The Twitter campaign lumping Tucker Carlson in with the accused Buffalo mass murderer began almost immediately. Rick Wilson of the NeverTrumper Lincoln Project said on the platform, for instance, that the “Buffalo killer’s manifesto reads like a job application for a junior producer on Tucker Carlson.” Wilson, to dispel any notion that he may have merely been upset to the point of flippancy, added, “And no, I’m not being flippant.” This fledgling campaign against Carlson soon metastasized from a social media storm in a teacup and made the jump from a Twitter mob to a real-life legal challenge.
Crump Help$
Ben Crump, the star “civil rights” attorney and Democrat powerbroker, beat feet to Buffalo to stand before the cameras and indict Carlson for murder. Appearing at a presser with the family of Ruth Whitfield, who had been murdered just a day and a half before, Crump said: “We always talk about who pulled the trigger, but we really need to start focusing on who loaded the gun.” He blamed politicians who failed to act or build their base on fear. And then Tucker, whom he indicted not by name but description. “These cable news pundits who are talking about this race replacement theory. They’re accomplices to this murder.”
Asked by a reporter if he would sue cable news hosts, he said, “We’re looking at trying to hold everybody accountable who had a responsibility in loading that gun.” Crump’s accusations amount to a charge of accessory before the fact or accomplice liability. The novel theory applied by Crump is that Carlson promoted the idea that massive immigration would negatively impact America and its political policies. Since the murders were motivated by a desire to advance that theory or terrorize those people from becoming Americans in the first place, Crump says that Tucker shares the blame. After all, if Tucker never talked about this issue, maybe the killer wouldn’t have used it as a reason for murder.

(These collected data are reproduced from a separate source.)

Calculated properties

| Compound | Space group | Method | Remark | Result |
|---|---|---|---|---|
| HfS6Zr | Pm | r2SCAN+rVV10 | - | electrons per atom (filled shells, Hf 5d) 2.7; electrons per atom (filled shells, Zr 4d) 2.7; electrons per atom (filled shells, S 3p) 4.4; band centre from the valence band top (filled shells, S 3p) -2.83 eV |
| La3SnS6 | Cmc21 | r2SCAN+rVV10 | - | states at the Fermi level per eV per atom of its element (La 5d) 0.053; states at the Fermi level per eV per atom of its element (La 4f) 0.016; states at the Fermi level per eV per atom of its element (Sn 5s) 0.34; states at the Fermi level per eV per atom of its element (Sn 5p) 0.071; states at the Fermi level per eV per atom of its element (S 3p) 0.096 |
| TaNb5Ir2 | P-4m2 | r²SCAN | - | resistivity times mean free path along worst axis 15.1 ×10⁻¹⁶ Ω m² |
| Ge3MgRh4Sr2 | P-4m2 | r²SCAN | - | electrons per atom (filled shells, Rh 4d) 8.6; band centre from the Fermi level (filled shells, Rh 4d) -2.56 eV; electrons per atom (filled shells, Ge 4s) 1.5; band centre from the Fermi level (filled shells, Ge 4s) -9.17 eV; electrons per atom (filled shells, Ge 4p) 3.0; band centre from the Fermi level (filled shells, Ge 4p) -3.41 eV |
| Cl6MoNa2 | R-3 | r2SCAN+U+rVV10 | - | energy above hull 20 meV/atom; density 2.68 g/cm³ |
| Fe3GeSn2 | P6/mmm | r²SCAN | metallic, and in good metals electrons carry most of the heat | bulk over shear modulus 1.89; longitudinal sound speed 4.79 km/s; transverse sound speed 2.67 km/s; mean sound speed 2.97 km/s; Debye temperature 342 K; minimum lattice thermal conductivity 0.84 W/(m K) |
| Ga2MgZn10 | Fmmm | r²SCAN | - | reflectance (450 nm) 84 %; reflectance (550 nm) 84 %; reflectance (633 nm) 85 %; reflectance (650 nm) 85 % |
| BaZnNpO5 | C2/c | r2SCAN shifted to the HSE06 gap | - | onset of direct absorption at 1 per μm 4.35 eV; calculated onset above band gap 0.80 eV; onset of direct absorption at 10 per μm 4.54 eV; direct absorption at 589 nm 0.00 per μm; efficiency of an ideal solar cell 0.5 μm thick by direct absorption 0.0 % |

Bernie Bros Are Killers Too
Under this theory of liability, Vermont Senator Bernie Sanders would be liable for James Hodgkinson’s Congressional baseball game shooting, for instance. Well, that’s assuming equal application of the rules, which historically falls outside of Mr. Crump’s intentions. It’s still the law, however, as is the precedent that establishes Tucker and Bernie have nothing to worry about.
Critical thinkers need never address what Carlson said about replacement theory. The legal standard the government must prove to restrict speech is that it be “directed to inciting or producing imminent lawless action and is likely to incite or produce such action.” The rule is from 1969’s Brandenburg v. Ohio, the landmark free speech Supreme Court case on what speech may be made criminal. The First Amendment protects speech far more radical than anything Tucker is accused of saying. In Brandenburg, KKK members remonstrated for the forced removal of blacks and Jews from the US. The Supreme Court found those statements could not be punished. Civil rights hero Justice Thurgood Marshall was a member of the unanimous court that established the Brandenburg test, under which we still live today.
“Pick the target, freeze it, personalize it, and polarize it.” So goes number 13 of Saul Alinsky’s rules for radicals. There seems little doubt this is the impetus for the campaign to cancel Tucker Carlson by smearing him as a murderer’s accomplice. That progressives believe he poses such a danger is practically a compliment, from the conservative TV host’s perspective. In its campaign against Carlson, though, the radical left is once again demonstrating how far it is willing to go – and how selectively it will apply its own standards – in an attempt to destroy anyone it perceives as a threat.